Alexis Zeis knows what it’s like to be at the front of championship races. Headed into her senior XC season at University of Mary in North Dakota, she owns an indoor title in the 5,000m and a individual title from 2015 in XC, where she out-leaned Grand Valley State’s Kendra Foley by .3 (.3!) of a second. Foley would take the 2016 title from Zeis, by a 25-second margin, but with Foley now graduated, Zeis has a shot at ending her career with a second individual title.

But there were four other juniors besides Zeis in the top six at D-II’s last year, including phenomenally aggressive front-running Emilee Trost from Minnesota Duluth. Alaska Anchorage’s Caroline Kurgat is looking to cap off a career that’s seen a few podium performances but as of yet, no national titles. Southern Indian’a Emily Roberts and Mercy Rotich of Eastern New Mexico round out the top returners.

The athlete with the biggest shot at spoiling Zeis’ party might be Western State’s Polish steeplechase standout Alicja Konieczek, who put on a show on the track in 2017. She swept the mile and 3,000m indoor, then dropped a 9:49 steeple at Payton Jordan before sweeping the steeple and 5,000m at outdoor nationals. Despite finishing outside the top 10 at nationals a year ago, Konieczek has clearly become accustomed to winning championship races.
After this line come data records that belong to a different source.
Li3FeNi2O6 (C2/m)

The starting structure is Materials Project mp-773709.

VASP relaxed the atoms and the lattice in PBE+U, with PBE PAW potentials (Li_sv, O, Fe_pv, Ni_pv), a 520 eV cutoff, Gaussian smearing of 0.05 eV, U = 5.3 eV on Fe d, U = 6.2 eV on Ni d and 8×4×8 k-points along the computed cell's own vectors. r2SCAN was run once at that geometry, with no U, from the same starting spins. The spins are collinear and spin–orbit coupling is left out, so no moment has an orbital part. An atom's moment is the part within a sphere round it, so the atoms' moments needn't add up to the cell's. In a test, such moments on V to Ni lay typically 0.2 to 0.4 μB from measured ordered moments. In a test, a search of spin orders like the one below ended with antiparallel spins for three in four known antiferromagnets, and with parallel ones for seven in eight ferromagnets.

Computing times, on virtual CPUs of a shared server
Method | k-points | Work | Runs | Total CPU time
PBE+U (VASP) | 8×4×8 | 1 cell of 12 atoms, relaxed | 14 | 23 h
r2SCAN (VASP) | 8×4×8 | 1 cell of 12 atoms, fixed geometry | 1 | 36 min
A total includes any relaxation, mostly from another method's geometry, and further runs for band edges, spin states, other properties or references, whose cells and meshes can differ.

In a metal, r2SCAN tends to overstate moments. The PBE+U formation energy is against the pure elements, each relaxed by the same method but with no U on Fe or Ni. It includes the fitted corrections of Wang et al. (2021) that the Materials Project uses: −0.687 eV for each O, −2.256 eV for each Fe and −2.541 eV for each Ni. In a test on known compounds, such values lay typically 0.05 eV per atom from measured enthalpies, and over 0.18 in one case of ten. It doesn't show whether the crystal is stable against other compounds.

The crystal is monoclinic, C2/m (No. 12), with a = 13.096 Å, b = 2.875 Å, c = 5.835 Å, β = 103.0°. These and the sites are of the conventional cell, and the computed one has 12 atoms.

Element | Site | Position | Spin moment in PBE+U (μB) | Spin moment in r2SCAN (μB)
Li | 2d | 0, 1/2, 1/2 | 0.01 | 0.00
Li | 4i | 0.1674, 0, 0.8261 | 0.00 | 0.00
O | 4i | 0.6637, 0, 0.1073 | −0.06 | 0.06
O | 4i | 0.0032, 0, 0.7654 | 0.18 | 0.29
O | 4i | 0.3315, 0, 0.4384 | −0.10 | 0.06
Fe | 2b | 0, 1/2, 0 | 4.22 | 4.02
Ni | 4i | 0.1665, 0, 0.3368 | 1.33 | 0.98

Net spin moment of the 12-atom cell: PBE+U gives 7.00 μB, r2SCAN gives 7.00 μB
Formation energy: PBE+U gives −1.656 eV/atom
Volume: PBE+U gives 8.92 Å³ per atom

In PBE+U the state given has parallel spins, and no gap or one of under 0.1 eV. Its spins started with sizes of 5 μB on Fe and 3 μB on Ni. The crystal was first relaxed from a start with parallel spins, and two other patterns of signs were then tried at that geometry. The first state is the one given. The nearest other had antiparallel spins that cancel, and lay 9 meV per atom of Fe or Ni above it. So small a difference leaves the true order open. The relaxation kept the symmetry of the atoms and their starting spins. Any distortions of under 0.02 Å were then averaged out.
KAlS2 (C2/c)

The starting structure is a calculated one, made by putting other elements into a structure from the Materials Project or the Crystallography Open Database and relaxing it with the learned potential PET-OMat.

The geometry is from r2SCAN (our DFT code, 500 eV cutoff) under symmetry constraints. Single-point runs followed with the hybrid HSE06 (our DFT code) and PBEsol+SOC (GPAW). Values from PBEsol (our DFT code) follow a separate relaxation.

Computing times, on virtual CPUs of a shared AMD EPYC server
Method | k-points | One run
r2SCAN (our DFT code) | 4×4×5 | 31 s on 1 CPU
PBEsol (our DFT code) | 4×4×5 | 19 s on 1 CPU
PBEsol+SOC (GPAW) | 4×4×5 | not given
r2SCAN+D3(BJ) (our DFT code) | 4×4×5 | 44 s on 2 CPUs
TPSSh (VASP) | 3×3×3 | not given
HSE06 (our DFT code) | 3×3×3 | 33 s on 1 CPU
HSE06+BSE (VASP) | 4×4×5 | not given
One run is the wall time to compute the 8-atom cell from scratch, at fixed geometry with those k-points, plus any analysis of its bands, orbitals and charges, which differs between methods. The time of a method with +BSE in its name includes its semilocal bands and screening, but not the run whose gap it borrows.

The formation energy's elemental references include the S8 molecule.

{"space_group": "C2/c (No. 15)", "abc_angstrom": [7.818, 10.825, 5.804], "angles": [90, 119.06, 90], "sites": [["Al", "4e", 0, 0.4931, 0.25], ["S", "8f", 0.3146, 0.1083, 0.3692], ["K", "4e", 0, 0.1379, 0.75]]}

K has 6 S at 3.24 to 3.46 Å; Al has 4 S at 2.25 to 2.26 Å.

At 0 K, r2SCAN finds no imaginary vibration at the zone centre.

Property | Method and value
Band gap (eV) | r2SCAN gives 4.06, HSE06 gives 4.52, PBEsol gives 3.39, PBEsol+SOC gives 3.32
Formation energy (eV/atom) | r2SCAN gives −1.513, PBEsol gives −1.295
Volume per atom (Å³) | r2SCAN gives 26.83, PBEsol gives 26.21
Mean static permittivity | r2SCAN gives 7.5, PBEsol gives 8.0
Bulk modulus (GPa) | PBEsol gives 18
Harmonic-mean electron mass (m_e) | r2SCAN gives 0.348, PBEsol gives 0.328, PBEsol+SOC gives 0.332
Long-wavelength refractive index | r2SCAN gives 1.81, PBEsol gives 1.89

In r2SCAN the gap is direct; the valence edge is mainly S p. AK13 in the program VASP disagrees on the harmonic-mean electron mass, giving 1.367 m_e. Excitons were added by the Bethe-Salpeter equation (HSE06+BSE, in VASP), on PBEsol bands moved rigidly to the gap of HSE06. The equation's k-mesh and limited bands can put its refractive index 5% off, or 10% near the absorption edge. HSE06's gap is often 1 to 3 eV too narrow in a wide-gap crystal, and about 1 eV in a thin film, which puts the excitons too low by as much, and an index up to 15% too high. In HSE06+BSE, the mean refractive index at 589 nm is 2.09.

Trigonal TiYLu2O6 from first principles

TiYLu2O6 was built from LaYLu2O6 (R32; itself made from LaAlO3 by substitution) by replacing La by Sc, then replacing Sc by Al, then replacing Al by Ti.

Method
PBEsol: plane-wave DFT (VASP), gave the structure
SevenNet-l3i5+D3(BJ): machine-learned potential, relaxed for itself

Computing times, on virtual CPUs of a shared server
Method | k-points | One run
PBEsol (VASP) | 6×6×6 | 2.4 min on 8 CPUs
SevenNet-l3i5+D3(BJ) | n/a | under 1 s on 1 CPU
One run is the wall time to compute the 10-atom cell from scratch, at fixed geometry with those k-points, plus any analysis of its bands, orbitals and charges, which differs between methods.

A machine-learned potential finds that this structure, once disturbed, distorts and gains at least 132 meV per atom. PBEsol (VASP): With the Lu_3 pseudopotential, Lu's bonds to O and F come out up to about 1% shorter than in all-electron runs with the same functional, and volumes up to 4% smaller. The spins were started parallel, and another order may lie lower.

Structure
data_TiYLu2O6
_symmetry_space_group_name_H-M 'R32'
_symmetry_Int_Tables_number 155
_cell_length_a 5.666
_cell_length_b 5.666
_cell_length_c 14.264
_cell_angle_alpha 90
_cell_angle_beta 90
_cell_angle_gamma 120
loop_
_atom_site_label
_atom_site_fract_x
_atom_site_fract_y
_atom_site_fract_z
O1 0 0.3707 0
O2 0 0.6632 0.5
Y1 0 0 0
Ti1 0 0 0.5
Lu1 0 0 0.2536

Y has 3 O at 2.10 Å; Lu has 6 O at 2.12 to 2.25 Å; Ti has 3 O at 1.91 Å.

Stability
At 0 K, SevenNet-l3i5+D3(BJ) finds it unstable, with imaginary vibration at the zone centre (down to 222i cm⁻¹).

Properties
Property | Method and value
Band gap (eV) | PBEsol gives 0.05
Formation energy (eV/atom) | PBEsol gives −3.302, SevenNet-l3i5+D3(BJ) gives −3.272
Spin moment per atom (μB) | PBEsol gives 0.10
Volume per atom (Å³) | PBEsol gives 13.22, SevenNet-l3i5+D3(BJ) gives 13.39

The PBEsol gap is so narrow that the bands may be crossed or inverted. Local-orbital PBE in the program CP2K disagrees on the band gap, giving 0.36 eV.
Crystal record: YLuGe2O7 (C2)

The starting structure is that of Y2Si2O7 (C2/m), with Si replaced by Ge and half of the Y replaced by Lu in one ordered arrangement.

VASP relaxed the cell in r2SCAN, with PBE PAW potentials (O, Ge_d, Y_sv, Lu), a 520 eV cutoff, Gaussian smearing of 0.02 eV. That geometry also served for the hybrid HSE06@PBE (GPAW). A copy was also relaxed with PBEsol (VASP).

Computing times, on virtual CPUs of a shared Intel Xeon server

On the fast, flat grass in Evansville, her speed may even the playing field against the XC specialists.

Konieczek will lead a Western State team that will mix it up with conference rivals Adams State as well as Grand Valley Stat – a team that’s won four of the last five team titles. All three of those teams lost a lot to graduation at the end of last season, but these are programs that tend to skip a rebuilding phase in favor of reloading with young talent. GVSU returns Stacey Metzger, who placed 15th last year, making her the top freshman in the country.

The depth of talent in the women’s field comes through in the team scores: last year, Grand Valley outran Adams 116-139, while in the men’s spread was 54-79. Big team scores leave a lot of room open for dark horses to have a big day. Teams like Chico State, Southern Indiana, and U-Mary will be trying to capitalize on any chinks in the armor for the favorites.

New Rules, New Battles

For everybody else in the D-II world grinding out miles and ripping repeats on the grass in hopes of nabbing a berth to the national meet, the conversation has to be about the new championship qualifying rules. Until this year, the number of berths out of each region has been determined based on the number of teams from that region that placed in the top-10 at the national meet the previous year in addition to automatic spots for the top three teams at the regional championship. That means the West and Rocky Mountain region have frequently qualified five or six teams to the national meet, while the south and east regions have rarely sent more than three teams.

This year, the automatic qualifying spots will remain, but there will be sixteen at-large bids given based on results from races throughout the season. It won’t be a complete D-I-style KOLAS system, but it will completely change the stakes for early invites in D-II.

It’s hard to tell at this point how the new rules will play out. The new system might lead to a more competitive national meet, with even more teams than usual coming out of the historically dominant regions. It also may turn national qualifying into a largely financial battle. For teams with limited travel budgets, getting squads to competitive invites to score points will prove a challenge. Add to that that there’s no incentive to race well against D-I competition, or anyone else, and a lot of teams’ racing schedules are set for a major shake-up.

It will be hard to tell until the end of the season whether the best 32 teams end up on the line in Evansville or if the rules skew the competition further. For those of us running the races, it means big September invites like Roy Griak and Chili Pepper mean more than they ever have before.